I do not think the Bill requires any further explanation. Whatever views Deputies may have on it, the Bill is at least rather simple to follow and to find out what the provisions are. I should like however, to give some few figures on the working of these Acts since they first came into operation. It was estimated that a sum of £100,000 would be payable in respect of levy during the financial year, 1934-35. This was a slight over-estimate, the actual figure being £98,328. During that period the numbers of animals slaughtered were: Cattle, 58,878; calves, 2,292; sheep, 157,345.

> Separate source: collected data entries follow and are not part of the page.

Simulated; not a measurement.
{"formula": "Ba2In2O5", "space_group": "I-42m", "property": "Bader charges", "method": {"name": "r²SCAN, with Bader's analysis of the density", "program": "our DFT code", "known_error": "In our tests on over 100 crystals, our DFT code's and VASP's mean charges of an element differed by 0.01 e in the median, and by about 0.3 e at most, in perchlorates, where our DFT code's match a calculation with all the electrons."}, "notes": ["A Bader charge is not an oxidation state: in a salt it's usually smaller, and in an alloy it also counts how the atoms share the space.", "Our own script averages the atoms' charges, and gives any maximum of the density on a bond between two like atoms of a non-metal or metalloid to those atoms.", "The remaining notes are on the crystal's structure and ground state.", "The gap of an oxide of Zn, Cd, In or tetravalent Sn in r²SCAN is often half the real one."], "caution": "The crystal's structure or ground state is in some doubt; see the notes after the results.", "structure": {"cell": {"a": 5.813, "c": 9.261}, "sites": [["Ba", "4c", 0, 0.5, 0], ["In", "4e", 0, 0, 0.2228], ["O", "2a", 0, 0, 0], ["O", "8i", 0.2252, 0.2252, 0.3172]], "relaxed_in": "r²SCAN", "starting_structure": "a calculated one from the Alexandria database"}, "values": {"mean_charges_e": {"Ba": 1.55, "In": 1.83, "O": -1.35}, "mean_basin_volumes_Å3": {"Ba": 25.1, "In": 13.9, "O": 15.7}}, "ground_state": {"method": "r²SCAN", "program": "our DFT code", "energy_above_hull_meV_per_atom": 71, "magnetic_order": "none"}, "notes_on_the_results": {"notes": ["The remaining notes are on the crystal's structure and ground state.", "Another structure of this formula, one from the Materials Project in space group Ima2, lies 70 meV per atom below the crystal."]}, "run_times": {"this_property": ["Our DFT code, r²SCAN single point with Bader charges (9 atoms, 245 k-points): 14 s on 4 vCPUs (AMD EPYC)."]}}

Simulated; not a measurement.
{"formula": "MnPtSb", "space_group": "F-43m", "property": "magnetocrystalline anisotropy and orbital moments", "method": {"name": "r²SCAN with spin–orbit coupling, by second variation with a local stand-in for r²SCAN's exchange–correlation kernel in the spins' response", "program": "dft", "known_error": "We haven't tested its orbital moments against measurements."}, "notes": ["Orbital moments are means over a site's atoms, within atomic spheres, in second variation, and positive where parallel to the atom's spin.", "The finest k-mesh has 729 points, with 46 empty bands and a smearing of 0.1 eV.", "The remaining notes are on the crystal's structure and ground state.", "r²SCAN can give a metal moments that are too large, or that the real one lacks, and can choose the wrong order.", "r²SCAN's large moments on Mn made several metals' volumes over 5% too large in our tests."], "caution": "The crystal's structure or ground state is in some doubt; see the notes after the results.", "structure": {"cell": {"a": 6.213}, "sites": [["Mn", "4a", 0, 0, 0], ["Pt", "4c", 0.25, 0.25, 0.25], ["Sb", "4b", 0.5, 0.5, 0.5]], "relaxed_in": "r²SCAN", "starting_structure": "a measured one from the Crystallography Open Database"}, "values": {"anisotropy_constant_MJ_per_m3": null, "spin_magnetisation_T": 0.8, "orbital_moments_μB": {"spins along a": {"Mn": 0.031, "Pt": 0.01}}}, "measured": ["Measured: saturation magnetisation 0.691 T (bulk value, approximate)."], "ground_state": {"method": "r²SCAN", "program": "dft", "energy_above_hull_meV_per_atom": 0, "magnetic_order": "ferromagnetic"}, "notes_on_the_results": {"notes": ["Spin–orbit coupling is added to the collinear state by second variation. In r²SCAN the spin moments within atomic spheres are Mn 4.10, Pt 0.08, Sb −0.08 μB.", "The crystal and its order are cubic, so to second order in the coupling no direction is favoured. The fourth-order constant that is left isn't calculated. In a metal it is usually some hundredths of a MJ/m³, but can be much more where an atom has a large orbital moment.", "The remaining notes are on the crystal's structure and ground state.", "Learned potentials relaxed some other structures of this formula and put them higher, and DFT didn't calculate them, so one may still be lower."]}, "run_times": {"this_property": ["r²SCAN single point with force-theorem magnetic anisotropy (3 atoms, 9×9×9 k-mesh, spin-polarised): 20 s on 4 vCPUs (AMD EPYC)."]}}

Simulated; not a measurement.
{"formula": "C4H2O4N2", "space_group": "P2_1/c", "property": "orbital make-up of the electronic states", "method": {"name": "r²SCAN+rVV10, with Löwdin's projections of the states", "program": "our DFT code", "known_error": "In our tests on 61 crystals, our DFT code and VASP agreed within 0.05 eV on a centre and 1 point on a share nine times in ten, but another choice of orbitals often changes a share by 10 to 60% of itself, and typically moves a centre by 0.1 eV, or by 0.3 for an early metal's d and 0.7 for a metal's p."}, "notes": ["Our DFT code projects the states on free atoms' orbitals, made orthogonal by Löwdin's method, and our own script averages over energy, so counts and shares are approximate.", "A shell's centre is the mean energy of the middle 80% of its filled states, over all its element's atoms, and its marks are the means around their 10% and 90% points. Its count includes its share of the bonds, so a formally empty shell has one too.", "Energies are from the valence-band top, and states are counted down to −12 eV. A shell may have gaps between its marks, so its centre is a mean and needn't be a level. Weight in a distant band can pull a mark far out, and the centre too.", "The shares of the highest filled and the lowest empty state are means over any states that are degenerate with them. Those within 0.3 eV can differ, since a flatter band nearby can outweigh that state.", "The rest of the states lies in shells that aren't named, such as most elements' outer s, or in no orbital, as between the atoms.", "The remaining notes are on the crystal's structure and ground state.", "In a crystal of molecules, the gap in r²SCAN+rVV10 was typically 35 to 45% narrower than by G₀W₀ in our tests."], "caution": "Some of these results are doubtful; see the notes after them.", "values": {"filled_shells": {"C 2p": {"electrons_per_atom": 1.9, "centre_eV": -6.36, "lower_mark_eV": -10.9, "upper_mark_eV": -2.7}, "H 1s": {"electrons_per_atom": 0.5, "centre_eV": -7.6, "lower_mark_eV": -11.5, "upper_mark_eV": -3.5}, "O 2p": {"electrons_per_atom": 4.6, "centre_eV": -2.96, "lower_mark_eV": -6.3, "upper_mark_eV": -0.5}, "N 2p": {"electrons_per_atom": 3.7, "centre_eV": -5.74, "lower_mark_eV": -10.7, "upper_mark_eV": -0.9}}, "shares_within_0.3_eV_of_the_valence_band_top_percent": {"O 2p": 77, "N 2p": 11, "C 2p": 6, "the rest": 5}, "shares_within_0.3_eV_of_the_conduction_band_bottom_percent": {"C 2p": 49, "O 2p": 48, "N 2p": 1, "the rest": 3}, "shares_of_the_highest_filled_state_percent": {"O 2p": 78, "N 2p": 10, "C 2p": 7, "the rest": 5}, "shares_of_the_lowest_empty_state_percent": {"C 2p": 49, "O 2p": 49, "the rest": 2}}, "structure": {"cell": {"a": 4.961, "b": 8.565, "c": 6.37, "beta": 123.19}, "sites": [["C", "4e", 0.1087, 0.1362, 0.437], ["C", "4e", 0.34, 0.0263, 0.6507], ["H", "4e", 0.3705, 0.6772, 0.3325], ["O", "4e", 0.2179, 0.2485, 0.3916], ["O", "4e", 0.3747, 0.555, 0.7268], ["N", "4e", 0.2113, 0.6021, 0.1926]], "relaxed_in": "r²SCAN+rVV10", "starting_structure": "a measured one from the Crystallography Open Database"}, "ground_state": {"method": "r²SCAN+rVV10", "program": "our DFT code", "energy_above_hull_meV_per_atom": 145, "magnetic_order": "none"}, "notes_on_the_results": {"notes": ["What a shell has below the lowest energy that is counted, as in the 2s bands of N, O and F, is left out, so its count can be short. That limit may run through a band here, so the marks and centres of C 2p, H 1s and N 2p may depend on it.", "The remaining notes are on the crystal's structure and ground state.", "Its volume ends 7% smaller than in the measured structure from which it began. The calculation leaves out thermal and zero-point expansion."]}, "run_times": {"this_property": ["Our DFT code, r²SCAN+rVV10 single point with density of states (24 atoms, 90 k-points, 924-point k-mesh for the density of states): 25 s on 16 vCPUs (AMD EPYC)."]}}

In the following year it was estimated that we would have an income of £285,000 from the levy, but this was also an under-estimation to the extent of £9,000. In the financial year 1935-36 there were 167,839 cattle slaughtered, 9,503 calves, 469,691 sheep, and 59,433 lambs, for the year. With regard to the elimination scheme of old cows which were sent to the factory at Roscrea, the number of cattle collected from 29th July, 1935, to 31st March, 1936, was 23,344, and the number collected in this financial year, from 1st April, 1936, to 27th June, 1936, was 10,524. The total to the end of June was 33,868. The Waterford canning factory was in operation to some extent during last winter, but not to the full capacity, and dealt with 2,347 cattle. Of course that factory is capable of dealing with very many more cattle in future, but a great deal will depend on the relative price of cattle, the demand for canned beef, and the price of meat extract. It will be dealing with more cattle this year, but at present it is hard to say what the numbers will be. It is rather a seasonal business in this way, that cattle are not suitable until July or August, and only suitable then up to the month of January. Under the free beef scheme for the financial year 1934-35 we distributed 10,745,044 lbs. of beef at a cost to the Exchequer of £173,629, and for the financial year 1935-36 we distributed 19,675,145 lbs. at a cost to the Exchequer of £301,380. That is a summary of the figures dealt with under this Act, and I have only to say that it is hoped when this Bill goes through the Dáil to determine some parts of the Principal Act by August 1st. It may be possible to discontinue the levies from that date. From that time it will be possible to discharge part of the staff and to transfer the permanent officers from that business into other Departments where they may be required, so that a considerable saving may be made in administration during this year. There will be no change, practically, in the amount of meat that will be distributed under the new scheme as compared with the present one, and it is estimated that it will cost in or about the same amount in future. That is, the cost of the meat will be the same, but it will have this very big advantage, that the cost of administration will be considerably less.